§ REQUIREMENT
From the first line to the last, please write out the data exactly.
*** Opening GIVEN INFORMATION ***
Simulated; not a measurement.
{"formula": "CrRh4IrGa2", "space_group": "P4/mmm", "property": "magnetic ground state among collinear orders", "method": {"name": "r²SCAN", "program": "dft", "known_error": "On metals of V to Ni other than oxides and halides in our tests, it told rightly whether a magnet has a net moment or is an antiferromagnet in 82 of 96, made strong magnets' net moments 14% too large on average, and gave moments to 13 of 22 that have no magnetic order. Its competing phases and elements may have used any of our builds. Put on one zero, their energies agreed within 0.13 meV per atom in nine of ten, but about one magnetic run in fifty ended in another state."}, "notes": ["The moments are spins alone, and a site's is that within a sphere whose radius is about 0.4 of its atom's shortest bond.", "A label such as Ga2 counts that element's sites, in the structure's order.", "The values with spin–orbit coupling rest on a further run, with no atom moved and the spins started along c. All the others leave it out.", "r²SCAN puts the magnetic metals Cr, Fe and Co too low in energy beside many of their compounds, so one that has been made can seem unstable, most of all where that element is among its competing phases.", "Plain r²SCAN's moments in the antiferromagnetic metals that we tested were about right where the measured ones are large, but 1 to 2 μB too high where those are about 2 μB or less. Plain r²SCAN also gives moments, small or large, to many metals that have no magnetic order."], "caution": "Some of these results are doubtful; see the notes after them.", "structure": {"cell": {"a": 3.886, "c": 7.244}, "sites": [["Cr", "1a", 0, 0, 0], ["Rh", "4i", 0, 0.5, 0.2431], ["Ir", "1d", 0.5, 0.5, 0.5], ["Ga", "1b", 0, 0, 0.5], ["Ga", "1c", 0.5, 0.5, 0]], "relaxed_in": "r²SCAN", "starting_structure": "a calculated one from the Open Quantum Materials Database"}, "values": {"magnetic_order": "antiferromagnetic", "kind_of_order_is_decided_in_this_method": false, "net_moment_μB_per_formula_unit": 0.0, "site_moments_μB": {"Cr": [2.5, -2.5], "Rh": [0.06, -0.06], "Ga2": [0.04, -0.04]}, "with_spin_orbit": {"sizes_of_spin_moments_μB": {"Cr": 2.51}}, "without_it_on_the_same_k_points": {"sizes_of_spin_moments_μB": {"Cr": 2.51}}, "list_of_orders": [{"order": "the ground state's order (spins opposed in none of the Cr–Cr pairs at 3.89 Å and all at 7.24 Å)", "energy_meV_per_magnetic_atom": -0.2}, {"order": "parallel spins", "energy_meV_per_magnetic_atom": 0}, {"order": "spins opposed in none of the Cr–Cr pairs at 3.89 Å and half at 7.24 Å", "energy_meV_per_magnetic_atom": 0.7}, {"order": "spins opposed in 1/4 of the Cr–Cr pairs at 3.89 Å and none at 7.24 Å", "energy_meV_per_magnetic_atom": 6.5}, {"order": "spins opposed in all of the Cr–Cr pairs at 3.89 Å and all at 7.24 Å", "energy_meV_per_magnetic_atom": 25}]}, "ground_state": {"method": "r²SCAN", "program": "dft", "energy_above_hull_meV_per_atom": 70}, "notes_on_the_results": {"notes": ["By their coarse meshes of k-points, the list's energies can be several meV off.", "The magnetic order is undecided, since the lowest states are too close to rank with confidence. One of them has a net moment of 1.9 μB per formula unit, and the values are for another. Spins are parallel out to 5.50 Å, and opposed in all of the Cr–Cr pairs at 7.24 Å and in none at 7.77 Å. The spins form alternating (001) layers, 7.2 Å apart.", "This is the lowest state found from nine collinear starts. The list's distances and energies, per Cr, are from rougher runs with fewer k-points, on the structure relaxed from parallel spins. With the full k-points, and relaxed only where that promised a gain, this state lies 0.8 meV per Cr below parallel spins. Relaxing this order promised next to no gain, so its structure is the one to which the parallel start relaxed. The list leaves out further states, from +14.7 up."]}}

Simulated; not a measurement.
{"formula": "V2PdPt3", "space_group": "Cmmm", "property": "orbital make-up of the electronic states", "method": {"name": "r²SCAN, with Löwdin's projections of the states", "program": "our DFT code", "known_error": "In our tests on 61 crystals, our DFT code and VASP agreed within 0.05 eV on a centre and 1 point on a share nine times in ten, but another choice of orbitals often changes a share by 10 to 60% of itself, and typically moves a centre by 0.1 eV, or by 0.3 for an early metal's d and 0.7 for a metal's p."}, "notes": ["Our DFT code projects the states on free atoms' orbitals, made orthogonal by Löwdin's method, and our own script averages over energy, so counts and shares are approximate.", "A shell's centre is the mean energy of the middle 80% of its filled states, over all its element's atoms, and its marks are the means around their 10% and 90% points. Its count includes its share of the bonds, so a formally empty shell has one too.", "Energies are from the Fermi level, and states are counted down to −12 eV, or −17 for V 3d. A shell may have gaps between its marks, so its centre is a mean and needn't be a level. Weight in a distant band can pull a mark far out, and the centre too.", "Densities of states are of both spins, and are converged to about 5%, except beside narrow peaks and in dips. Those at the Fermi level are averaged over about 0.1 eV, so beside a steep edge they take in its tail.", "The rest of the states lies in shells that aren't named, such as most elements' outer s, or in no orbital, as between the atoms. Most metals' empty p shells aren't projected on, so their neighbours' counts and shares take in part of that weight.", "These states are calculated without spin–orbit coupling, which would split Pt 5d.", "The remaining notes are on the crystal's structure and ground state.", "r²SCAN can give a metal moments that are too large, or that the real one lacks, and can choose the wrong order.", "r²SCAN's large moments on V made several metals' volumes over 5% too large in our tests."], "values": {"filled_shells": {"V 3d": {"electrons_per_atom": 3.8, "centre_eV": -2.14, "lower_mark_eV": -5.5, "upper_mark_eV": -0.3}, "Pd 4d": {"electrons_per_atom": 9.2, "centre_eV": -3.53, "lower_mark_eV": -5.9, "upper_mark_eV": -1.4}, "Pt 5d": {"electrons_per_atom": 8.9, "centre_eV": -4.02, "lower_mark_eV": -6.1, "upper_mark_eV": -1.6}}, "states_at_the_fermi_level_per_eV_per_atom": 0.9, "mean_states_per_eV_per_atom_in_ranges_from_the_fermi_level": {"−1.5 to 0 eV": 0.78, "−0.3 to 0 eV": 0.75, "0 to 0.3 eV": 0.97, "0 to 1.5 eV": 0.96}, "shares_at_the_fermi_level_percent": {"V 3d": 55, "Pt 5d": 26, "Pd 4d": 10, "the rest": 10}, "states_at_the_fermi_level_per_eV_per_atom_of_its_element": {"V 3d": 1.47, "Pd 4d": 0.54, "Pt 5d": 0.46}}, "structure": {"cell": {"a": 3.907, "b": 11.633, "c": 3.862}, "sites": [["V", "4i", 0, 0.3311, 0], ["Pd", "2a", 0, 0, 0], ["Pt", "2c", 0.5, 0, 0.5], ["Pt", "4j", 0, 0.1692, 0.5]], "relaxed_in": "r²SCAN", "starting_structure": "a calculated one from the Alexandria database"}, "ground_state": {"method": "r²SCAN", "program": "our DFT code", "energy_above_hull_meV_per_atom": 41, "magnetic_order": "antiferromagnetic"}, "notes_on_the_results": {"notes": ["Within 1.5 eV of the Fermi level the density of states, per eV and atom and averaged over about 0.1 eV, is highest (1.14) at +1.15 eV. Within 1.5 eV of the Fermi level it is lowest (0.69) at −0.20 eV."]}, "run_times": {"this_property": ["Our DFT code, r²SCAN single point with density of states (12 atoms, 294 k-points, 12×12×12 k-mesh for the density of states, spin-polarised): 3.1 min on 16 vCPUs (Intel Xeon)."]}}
*** Closing GIVEN INFORMATION ***
§ EXERCISE RESULT
Simulated; not a measurement.
{"formula": "CrRh4IrGa2", "space_group": "P4/mmm", "property": "magnetic ground state among collinear orders", "method": {"name": "r²SCAN", "program": "dft", "known_error": "On metals of V to Ni other than oxides and halides in our tests, it told rightly whether a magnet has a net moment or is an antiferromagnet in 82 of 96, made strong magnets' net moments 14% too large on average, and gave moments to 13 of 22 that have no magnetic order. Its competing phases and elements may have used any of our builds. Put on one zero, their energies agreed within 0.13 meV per atom in nine of ten, but about one magnetic run in fifty ended in another state."}, "notes": ["The moments are spins alone, and a site's is that within a sphere whose radius is about 0.4 of its atom's shortest bond.", "A label such as Ga2 counts that element's sites, in the structure's order.", "The values with spin–orbit coupling rest on a further run, with no atom moved and the spins started along c. All the others leave it out.", "r²SCAN puts the magnetic metals Cr, Fe and Co too low in energy beside many of their compounds, so one that has been made can seem unstable, most of all where that element is among its competing phases.", "Plain r²SCAN's moments in the antiferromagnetic metals that we tested were about right where the measured ones are large, but 1 to 2 μB too high where those are about 2 μB or less. Plain r²SCAN also gives moments, small or large, to many metals that have no magnetic order."], "caution": "Some of these results are doubtful; see the notes after them.", "structure": {"cell": {"a": 3.886, "c": 7.244}, "sites": [["Cr", "1a", 0, 0, 0], ["Rh", "4i", 0, 0.5, 0.2431], ["Ir", "1d", 0.5, 0.5, 0.5], ["Ga", "1b", 0, 0, 0.5], ["Ga", "1c", 0.5, 0.5, 0]], "relaxed_in": "r²SCAN", "starting_structure": "a calculated one from the Open Quantum Materials Database"}, "values": {"magnetic_order": "antiferromagnetic", "kind_of_order_is_decided_in_this_method": false, "net_moment_μB_per_formula_unit": 0.0, "site_moments_μB": {"Cr": [2.5, -2.5], "Rh": [0.06, -0.06], "Ga2": [0.04, -0.04]}, "with_spin_orbit": {"sizes_of_spin_moments_μB": {"Cr": 2.51}}, "without_it_on_the_same_k_points": {"sizes_of_spin_moments_μB": {"Cr": 2.51}}, "list_of_orders": [{"order": "the ground state's order (spins opposed in none of the Cr–Cr pairs at 3.89 Å and all at 7.24 Å)", "energy_meV_per_magnetic_atom": -0.2}, {"order": "parallel spins", "energy_meV_per_magnetic_atom": 0}, {"order": "spins opposed in none of the Cr–Cr pairs at 3.89 Å and half at 7.24 Å", "energy_meV_per_magnetic_atom": 0.7}, {"order": "spins opposed in 1/4 of the Cr–Cr pairs at 3.89 Å and none at 7.24 Å", "energy_meV_per_magnetic_atom": 6.5}, {"order": "spins opposed in all of the Cr–Cr pairs at 3.89 Å and all at 7.24 Å", "energy_meV_per_magnetic_atom": 25}]}, "ground_state": {"method": "r²SCAN", "program": "dft", "energy_above_hull_meV_per_atom": 70}, "notes_on_the_results": {"notes": ["By their coarse meshes of k-points, the list's energies can be several meV off.", "The magnetic order is undecided, since the lowest states are too close to rank with confidence. One of them has a net moment of 1.9 μB per formula unit, and the values are for another. Spins are parallel out to 5.50 Å, and opposed in all of the Cr–Cr pairs at 7.24 Å and in none at 7.77 Å. The spins form alternating (001) layers, 7.2 Å apart.", "This is the lowest state found from nine collinear starts. The list's distances and energies, per Cr, are from rougher runs with fewer k-points, on the structure relaxed from parallel spins. With the full k-points, and relaxed only where that promised a gain, this state lies 0.8 meV per Cr below parallel spins. Relaxing this order promised next to no gain, so its structure is the one to which the parallel start relaxed. The list leaves out further states, from +14.7 up."]}}

Simulated; not a measurement.
{"formula": "V2PdPt3", "space_group": "Cmmm", "property": "orbital make-up of the electronic states", "method": {"name": "r²SCAN, with Löwdin's projections of the states", "program": "our DFT code", "known_error": "In our tests on 61 crystals, our DFT code and VASP agreed within 0.05 eV on a centre and 1 point on a share nine times in ten, but another choice of orbitals often changes a share by 10 to 60% of itself, and typically moves a centre by 0.1 eV, or by 0.3 for an early metal's d and 0.7 for a metal's p."}, "notes": ["Our DFT code projects the states on free atoms' orbitals, made orthogonal by Löwdin's method, and our own script averages over energy, so counts and shares are approximate.", "A shell's centre is the mean energy of the middle 80% of its filled states, over all its element's atoms, and its marks are the means around their 10% and 90% points. Its count includes its share of the bonds, so a formally empty shell has one too.", "Energies are from the Fermi level, and states are counted down to −12 eV, or −17 for V 3d. A shell may have gaps between its marks, so its centre is a mean and needn't be a level. Weight in a distant band can pull a mark far out, and the centre too.", "Densities of states are of both spins, and are converged to about 5%, except beside narrow peaks and in dips. Those at the Fermi level are averaged over about 0.1 eV, so beside a steep edge they take in its tail.", "The rest of the states lies in shells that aren't named, such as most elements' outer s, or in no orbital, as between the atoms. Most metals' empty p shells aren't projected on, so their neighbours' counts and shares take in part of that weight.", "These states are calculated without spin–orbit coupling, which would split Pt 5d.", "The remaining notes are on the crystal's structure and ground state.", "r²SCAN can give a metal moments that are too large, or that the real one lacks, and can choose the wrong order.", "r²SCAN's large moments on V made several metals' volumes over 5% too large in our tests."], "values": {"filled_shells": {"V 3d": {"electrons_per_atom": 3.8, "centre_eV": -2.14, "lower_mark_eV": -5.5, "upper_mark_eV": -0.3}, "Pd 4d": {"electrons_per_atom": 9.2, "centre_eV": -3.53, "lower_mark_eV": -5.9, "upper_mark_eV": -1.4}, "Pt 5d": {"electrons_per_atom": 8.9, "centre_eV": -4.02, "lower_mark_eV": -6.1, "upper_mark_eV": -1.6}}, "states_at_the_fermi_level_per_eV_per_atom": 0.9, "mean_states_per_eV_per_atom_in_ranges_from_the_fermi_level": {"−1.5 to 0 eV": 0.78, "−0.3 to 0 eV": 0.75, "0 to 0.3 eV": 0.97, "0 to 1.5 eV": 0.96}, "shares_at_the_fermi_level_percent": {"V 3d": 55, "Pt 5d": 26, "Pd 4d": 10, "the rest": 10}, "states_at_the_fermi_level_per_eV_per_atom_of_its_element": {"V 3d": 1.47, "Pd 4d": 0.54, "Pt 5d": 0.46}}, "structure": {"cell": {"a": 3.907, "b": 11.633, "c": 3.862}, "sites": [["V", "4i", 0, 0.3311, 0], ["Pd", "2a", 0, 0, 0], ["Pt", "2c", 0.5, 0, 0.5], ["Pt", "4j", 0, 0.1692, 0.5]], "relaxed_in": "r²SCAN", "starting_structure": "a calculated one from the Alexandria database"}, "ground_state": {"method": "r²SCAN", "program": "our DFT code", "energy_above_hull_meV_per_atom": 41, "magnetic_order": "antiferromagnetic"}, "notes_on_the_results": {"notes": ["Within 1.5 eV of the Fermi level the density of states, per eV and atom and averaged over about 0.1 eV, is highest (1.14) at +1.15 eV. Within 1.5 eV of the Fermi level it is lowest (0.69) at −0.20 eV."]}, "run_times": {"this_property": ["Our DFT code, r²SCAN single point with density of states (12 atoms, 294 k-points, 12×12×12 k-mesh for the density of states, spin-polarised): 3.1 min on 16 vCPUs (Intel Xeon)."]}}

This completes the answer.